The American origins of the film title come from an
anarchist and labor slogan that first appeared at the 1912 Lawrence Textile Strike, where
pamphlets and banners held aloft by the Industrial Workers of the World (IWW)
contained this message, though it originated earlier with Nietzsche’s 1886
book, Beyond Good and Evil, and was
later printed by Margaret Sanger in a feminist pamphlet a few years later
promoting contraception, insisting that women are masters of their own
bodies. Given short shrift here is the Women's suffrage in the United
States, where many women were part of the anarchist movement, not just Emma
Goldman, as advocating for the right to vote was a radical social change
requiring protests and demonstrations, where women were subject to arrests and
many were jailed in their quest to pass the Nineteenth
Amendment in 1920. Instead the film
pits immigrant groups one against the other, mostly Italians and the Irish,
where the Irish have the jobs and the political power that the Italians came to
American searching for.
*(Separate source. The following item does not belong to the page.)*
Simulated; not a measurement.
{"formula": "Ca2Zn12Ga5", "space_group": "R-3m", "property": "plasma frequency and Fermi velocity", "method": {"name": "r²SCAN", "program": "The DFT code and BoltzTraP2 26.3.1", "known_error": "In our tests on 28 metals, its plasma frequencies missed the measured ones by 13% in the median and were mostly too high, most of all in the magnets Fe and FeSn, at 1.7 and 2.6 times the measured."}, "notes": ["BoltzTraP2 interpolated the bands from 3984 irreducible k-points. The sums over the Fermi surface are at 300 K, without spin–orbit coupling. The plasma frequency is Drude's, unscreened. All electrons are taken to have one mean free path λ, which isn't calculated. Correlations that make electrons heavier are left out."], "structure": {"cell": {"a": 9.197, "c": 12.86}, "sites": [["Ca", "6c", 0, 0, 0.3348], ["Zn", "18f", 0.3166, 0, 0], ["Zn", "18h", 0.1606, 0.8394, 0.4931], ["Ga", "6c", 0, 0, 0.0974], ["Ga", "9d", 0.5, 0, 0.5]], "relaxed_in": "r²SCAN", "starting_structure": "a calculated one from the Alexandria database"}, "values": {"plasma_frequency_eV": 4.69, "rms_fermi_velocity_1e5_m_per_s": 8.21, "resistivity_times_mean_free_path_1e-16_ohm_m2": 19.4, "lowest_plasma_frequency_eV": 4.4, "highest_plasma_frequency_eV": 4.83, "resistivity_times_mean_free_path_along_best_axis_1e-16_ohm_m2": 17.9, "resistivity_times_mean_free_path_along_worst_axis_1e-16_ohm_m2": 23.1}, "ground_state": {"method": "r²SCAN", "program": "dft", "energy_above_hull_meV_per_atom": 85, "magnetic_order": "none"}, "notes_on_the_results": {"notes": ["The plasma frequency is 4.83 eV in the ab plane and 4.40 along c, with a root mean square of 4.69. On their own k-mesh, these sums have 0.21 states per eV and atom at the Fermi level.", "The resistivity times λ is 17.9 × 10⁻¹⁶ Ω m² in the ab plane and 23.1 along c, with a harmonic mean of 19.4."]}, "run_times": {"this_property": ["r²SCAN single point with band energies, 13 runs (19 atoms, 175 k-points): from 8 s (bands at 35 k-points) to 3.1 min (bands at 1,328 k-points) on 16 vCPUs, summing to 19 min.", "BoltzTraP2, band interpolation and Boltzmann transport, 5 runs (19 atoms, 8 bands): from 8 s (213 irreducible k-points) to 18 s (1,353 irreducible k-points) on 4 vCPUs (AMD EPYC), summing to 59 s.", "BoltzTraP2, band interpolation and Boltzmann transport (19 atoms, 8 bands, 3,984 irreducible k-points): 67 s on 32 vCPUs (AMD EPYC).", "Together these used 5.8 vCPU-hours."]}}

Early in 1920,
the Justice Department launches a series of raids against immigrants and labor
organizations, known as the Palmer Raids, where over 3000 are arrested and subject
to deportation, where the arrests are without search warrants and the detention
stations are in overcrowded, unsanitary facilities. In their zeal to create a public image of
decisive action, the agents arrest everyone attending organization meeting
halls, including visitors and even American citizens, and while they claimed to
take possession of several bombs, in fact the sum total of all the raids netted
four ordinary pistols. Eventually a
District Court Judge orders the arrests illegal and unconstitutional, but not
until after they stir the nation into a frenzy of anti-immigrant
sentiment. It is under this historical backdrop
that the movie unravels, where the failings of this film are much like Lee
Daniels' The Butler (2013), where storylines unravel through a backdrop of
history, both feeling shortchanged, coming off as one-dimensional, where the
director ends up thoroughly manipulating the audience with a series of contrived
events, using a deeply swelling musical score to garner sympathy for the ugly
injustice of it all. The brief Black and
White opening that resembles archival footage stands apart from the rest of the
film, never really making a connection, yet the stark reality sets a tone that
quickly gets lost in the build-up of orchestrated outrage.